Low-rank representation for 3D hyperspectral images analysis from map perspective

Hyperspectral images naturally stand as 3D data, which carry semantic information in remote sending applications. To well utilize 3D hyperspectral images, signal processing and learning techniques have been widely exploited, and the basis is to divide a given hyperspectral data into a set of semantic classes for analysis, i.e.; segmentation. To segment given hyperspectral data is an important and challenging research theme. Recently, to reduce the amount of human labor required to label samples in hyperspectral image segmentation, many approaches have been proposed and achieved good performance with a few labeled samples. However, most of them fail to exploit the high spectral correlation in distinct bands and utilize the spatial information of hyperspectral data. In order to overcome these drawbacks, a novel framework jointing the maximum a posteriori (MAP) model and low-rank representation (LRR) is proposed.
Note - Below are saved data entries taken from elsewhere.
Machine-learning estimates, not calculations

Pbam Ti9Se2(010) on P-3m1 Ag2F(01-11) / ML-predicted r2SCAN+rVV10 / work of separation per unit area 2.5 J/m^2
Ba<sub>3</sub>P<sub>2</sub>O<sub>8</sub>(0001)/BiTaO<sub>4</sub>(010) / ML-predicted r2SCAN+rVV10 / work of separation per unit area 0.7 J/m^2
WC(11-20)/Cr(110) / ML-predicted r2SCAN+rVV10 / work of separation per unit area 4.5 J/m^2
Be(0001)/orthorhombic perovskite-type LaScO<sub>3</sub>(100) / ML-predicted r2SCAN+rVV10 (remark: this method failed a lab check: a work of adhesion's change between two substrates) / interface separation energy 1.4 J/m^2
RuAl(110)/Ca-terminated orthorhombic perovskite-type CaZrO<sub>3</sub>(010) / ML-predicted r2SCAN+rVV10 (remark: this method failed a lab check: a work of adhesion's change between two substrates) / interface separation energy 1.2 J/m^2
Pm-3m BaMoO3(110) on C2/m Ti8Se3(001) / ML-predicted r2SCAN+rVV10 / work of separation per unit area 2.5 J/m^2
LiCoO₂ (0001) [R3̄m]/NaI (100) [Fm3̄m] / ML-predicted r2SCAN+rVV10 / work of separation per unit area 0.3 J/m^2
Pd<sub>4</sub>Se(100)/YCuO<sub>2</sub>(10-10) / ML-predicted r2SCAN+rVV10 (remark: this method failed a lab check: work of separation) / work of separation per unit area 1.4 J/m^2
P4/nmm BaHBr(001) on I4/mcm RbN3(001) / ML-predicted r2SCAN+rVV10 / work of separation per unit area 0.4 J/m^2
TaAs<sub>2</sub>(20-1)/SrMoO<sub>4</sub>(101) / ML-predicted r2SCAN+rVV10 (remark: this method failed a lab check: work of separation) / work of separation per unit area 0.5 J/m^2
Ho(10-10)/PdSi(011) / ML-predicted r2SCAN+rVV10 / work of separation per unit area 3.7 J/m^2
Gd<sub>2</sub>BiO<sub>2</sub>(101)/Ti<sub>2</sub>AlC(0001) / ML-predicted r2SCAN+rVV10 / work of separation per unit area 2.9 J/m^2
I4mm Pb2ZrTiO6(110) [perovskite (100)] on P-43m Cu3TaSe4(100) / ML-predicted r2SCAN+rVV10 / work of separation per unit area 0.9 J/m^2
NbP(103)/In(101) / ML-predicted r2SCAN+rVV10 / work of separation per unit area 1.4 J/m^2
K<sub>2</sub>S(110)/BaMgF<sub>4</sub>(010) / ML-predicted r2SCAN+rVV10 / work of separation per unit area 0.5 J/m^2
Ni(001)/rock salt-type ZrC(110) / ML-predicted r2SCAN+rVV10 (remark: this method has passed no lab check, and failed one on pairs that react) / interface separation energy 4.6 J/m^2
Pm-3m Ba3SnO(110) on Pm-3m KTaO3(110) / ML-predicted r2SCAN+rVV10 (remark: this method failed a lab check: work of separation) / work of separation per unit area 0.9 J/m^2
Pd<sub>2</sub>Ge(10-10)/tetragonal ZrO<sub>2</sub>(100) / ML-predicted r2SCAN+rVV10 (remark: this method failed a lab check: work of separation) / work of separation per unit area 1.2 J/m^2
YGe(001)/SrTl(110) / ML-predicted r2SCAN+rVV10 / work of separation per unit area 1.2 J/m^2
Cu<sub>3</sub>Al(100)/CdP<sub>2</sub>(100) / ML-predicted r2SCAN+rVV10 (remark: this method failed a lab check: work of separation) / work of separation per unit area 1.2 J/m^2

In this paper, low-rank representation, conducted as a latent variables, can exploit the high spectral correlation in distinct bands and obtain a more compact and discriminative representation. On the other hand, a novel MAP framework is driven by using low-rank representation coefficient as latent variables, which will improve the probability that the closer pixels can be divided into the same class. The experiment results and quantitative analysis demonstrate that the proposed approach is effective and can obtain high segmentation accuracy compared with state-of-the-art approaches.